Ghana cocoa price cut triggers Minority backlash and calls to sack COCOBOD boss

The Minority Caucus in Ghana has accused the government of short-changing cocoa farmers after a reduction in the producer price from GH¢51,660 to GH¢41,392 per tonne for the rest of the 2025/26 season. Producer price, also called the farmgate price, is the fixed rate per tonne that the state pays farmers for cocoa beans. The cut equals about 28.6%. It follows weeks of payment delays and a build-up of unsold beans.
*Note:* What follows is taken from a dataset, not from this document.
Computed values

With a hydrogen-like model (on r²SCAN's band mass), we obtain for Br on Se's site in Zn3Se2S (Cc) (remark: a hydrogen-like estimate) a defect's deepest level by HSE06, from the nearer band edge of 0.03 eV and a Br's donor level below the conduction-band bottom, by HSE06 of 0.03 eV.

Minority denounces price cut and demands leadership change

At a press conference in Parliament of Ghana, MPs urged the dismissal of the Chief Executive of the Ghana Cocoa Board (COCOBOD), Ransford Anertey “Randy” Abbey. They also called for an immediate restoration of the former GH¢51,660 rate. The caucus argued that government should absorb sector cost pressures instead of passing them to farmers.

Figures behind the new rate

Officials set the new price at GH¢41,392 per tonne, equivalent to GH¢2,587 per 64-kg bag. The change reverses the GH¢51,660 (GH¢3,625 per bag) announced at the start of the crop year. Authorities say the move aligns farmgate payments with recent market conditions. However, farmer groups and opposition MPs warn that lower pay risks hurting livelihoods and discouraging new entrants.

What sparked the policy shift

International prices have fallen sharply from 2025 peaks, leaving stocks idle and Licensed Buying Companies struggling to pay. Reuters reported unsold volumes at ports and widespread arrears to growers. In response, the government unveiled a financing plan anchored on domestic “cocoa bonds” and signalled legislation to tie farmgate prices to a share of the Free-on-Board benchmark.

Political claims and reform timeline

Minority MPs, including Mohammed Amin Adam and Kojo Oppong Nkrumah, said the administration failed to execute a turnaround plan inherited from the previous New Patriotic Party (NPP) government, designed with the International Monetary Fund (IMF). They cited delays on pricing legislation, cost-cutting, and procurement reforms. The caucus urged emergency liquidity support for COCOBOD to clear arrears while a transparent pricing framework is debated.

COCOBOD and leadership context

COCOBOD manages cocoa marketing, quality control, and farmer payments. Its leadership has come under scrutiny amid the payment backlog and price reset. Dr. Randy Abbey, named acting chief executive in January 2025, now faces calls for removal from Minority MPs and some policy analysts. The Presidency has not announced any change.

Ghana’s 2025/26 cocoa season now enters a sensitive phase. The producer-price rollback may ease short-term financing strains, yet it heightens political pressure to protect farmer incomes. The shape and timing of the proposed pricing bill—and any stop-gap funding for arrears—will determine how fast confidence returns across the cocoa chain.